I remember at the time there was some satirical jibing on U. K. TV about Bush's befuddled initial reaction on being told, while attending a children's primary school, that America was under attack, but while I'm no great admirer of the president's time in office, I can't imagine any human being reacting very differently to such shocking news. It has to be said however, that with the active participation of the president and his staff in this film, there was never going to be much critical comment on their actions here, so we hear nothing about the failures in U. S. Intelligence which failed to anticipate the attacks and instead we end up with a lionising tribute to the President by all and sundry when to be honest, he reacted pretty much as you'd expect him to.

I was amazed at the televisual access on the day to Bush in particular but also the Vice President Dick Cheney and other senior government officials, with it seems video or still photographic depictions of their almost every move in reaction to the chaotic events. There were some interesting reveals along the way, such as Condoleeza Rice's briefing of Russian President Putin or the mistaken belief that the President's jet Air Force One was itself under attack. While there was little room for the background stories of the slain or the heroism of the rescue services, there was the sad retelling of the death of the wife of the U. S. Attorney General who was actually on board one of the four planes used in the attacks, who the night before had left a touching birthday note on her husband's pillow as he slept.

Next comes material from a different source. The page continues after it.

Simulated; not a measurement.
{"formula": "CsYCuBr6", "space_group": "P1", "property": "effective masses", "method": {"name": "r²SCAN+rVV10 without spin–orbit coupling or phonons, as the bare bands' conductivity masses, averaged over each edge's carriers at 300 K", "program": "The DFT code and BoltzTraP2 26.3.1"}, "notes": ["A carrier's mass is the harmonic mean over directions.", "The distance to the next band is the least at one k-point, among the states within 0.1 eV of the edge.", "A density-of-states mass is that of one band with both spins which would hold as many carriers.", "The moments are held in their order, which a real crystal may have lost at 300 K. Another order, even of nearly the same energy, can halve or double a heavy mass.", "Coordinates of k are in the reciprocal axes of the conventional cell.", "The remaining notes are on the crystal's structure and ground state.", "Without a U, the gap in r²SCAN+rVV10 of a compound with moments on an open d shell can be several times too narrow.", "r²SCAN+rVV10 can choose the wrong magnetic order, or give one to a crystal that really has none."], "caution": "Some of these results are doubtful; see the notes after them.", "values": {"electron_mass_mₑ": 6.5, "electron_masses_by_direction_mₑ": {"at 14° from [110]": 3.7, "at 18° from [1−11]": 5.9, "at 18° from the normal to the ab plane": 46}, "electron_density_of_states_mass_mₑ": 5.7, "effective_density_of_conduction_states_at_300_K_per_cm3": 3.4e+20, "conduction_bottom_at": "zone-boundary point k = (0.5, −0.5, 0)", "distance_to_the_next_conduction_band_of_its_spin_eV": 3.35, "distance_to_the_conduction_bottom_of_the_other_spin_eV": 3.42, "hole_mass_mₑ": 4.1, "hole_masses_by_direction_mₑ": {"at 11° from c": 2.9, "at 7° from [1−10]": 3.9, "at 19° from [110]": 8.2}, "hole_density_of_states_mass_mₑ": 2.7, "effective_density_of_valence_states_at_300_K_per_cm3": 1.1e+20, "valence_top_at": "Γ", "distance_to_the_next_valence_band_of_its_spin_eV": 0.14, "distance_to_the_valence_top_of_the_other_spin_eV": 0.05}, "structure": {"cell": {"a": 6.667, "b": 6.612, "c": 7.084, "alpha": 93.57, "beta": 101.37, "gamma": 103.04}, "sites": [["Cs", "1a", 0, 0, 0], ["Y", "1a", 0.4626, 0.5637, 0.5373], ["Cu", "1a", 0.8654, 0.2859, 0.4264], ["Br", "1a", 0.0832, 0.5625, 0.2798], ["Br", "1a", 0.1886, 0.1837, 0.5779], ["Br", "1a", 0.4204, 0.7878, 0.8496], ["Br", "1a", 0.5522, 0.3438, 0.2133], ["Br", "1a", 0.6843, 0.9052, 0.3927], ["Br", "1a", 0.8035, 0.4414, 0.745]], "relaxed_in": "r²SCAN+rVV10", "starting_structure": "a calculated one from the Alexandria database"}, "ground_state": {"method": "r²SCAN+rVV10", "program": "dft", "energy_above_hull_meV_per_atom": 57, "magnetic_order": "ferromagnetic", "kind_of_order_is_decided_in_this_method": false}, "notes_on_the_results": {"notes": ["HSE06 puts the conduction bottom near k = (0.4, −0.37, 0.37), so the electrons' masses may differ from these.", "HSE06 puts the valence top near k = (0.18, 0.04, 0.32), so the holes' masses may differ from these.", "The gap of these bands, 0.74 eV, is well under HSE06's, 1.93, but HSE06 can overstate the gaps of such compounds, so either may be the nearer.", "The remaining notes are on the crystal's structure and ground state.", "The crystal's relaxation moved far from the starting structure.", "The magnetic order is undecided, since the lowest states are too close to rank with confidence."], "on_the_method": {"known_error": "We have no test on magnets or on bands as narrow as its electrons' and holes', whose masses depend strongly on the functional, and whose real carriers often hop as small polarons."}}, "run_times": {"this_property": ["r²SCAN+rVV10 single point with band energies, 6 runs (9 atoms, 144 k-points, spin-polarised): from 20 s (bands at 114 k-points) to 67 s (bands at 320 k-points) on 16 vCPUs, summing to 4.8 min.", "BoltzTraP2, band interpolation and Boltzmann transport (9 atoms, 7 bands, 476 irreducible k-points): 8 s on 4 vCPUs (AMD EPYC).", "Together these used 78 vCPU-minutes."]}}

There possibly is a more critical programme to be made on how the events of 9/11 could conceivably have been prevented in the first place or the unforeseen consequences right up to the present day of Bush's self-justified gung-ho reaction to events but there was certainly never any chance that he was going to regret, at least on camera, any of his subsequent decisions. However, critical as I may be of him in other ways, I'm going to cut the man some slack on what was a cataclysmic day. As he says himself at the close, his ends justified the means as there have been no further atrocities carried out in mainland America since then.

That said, he may yet live to rue those words if a Taliban-run Afghanistan does indeed become, as is now feared, a future breeding ground for American-targeted terrorist attacks in the future...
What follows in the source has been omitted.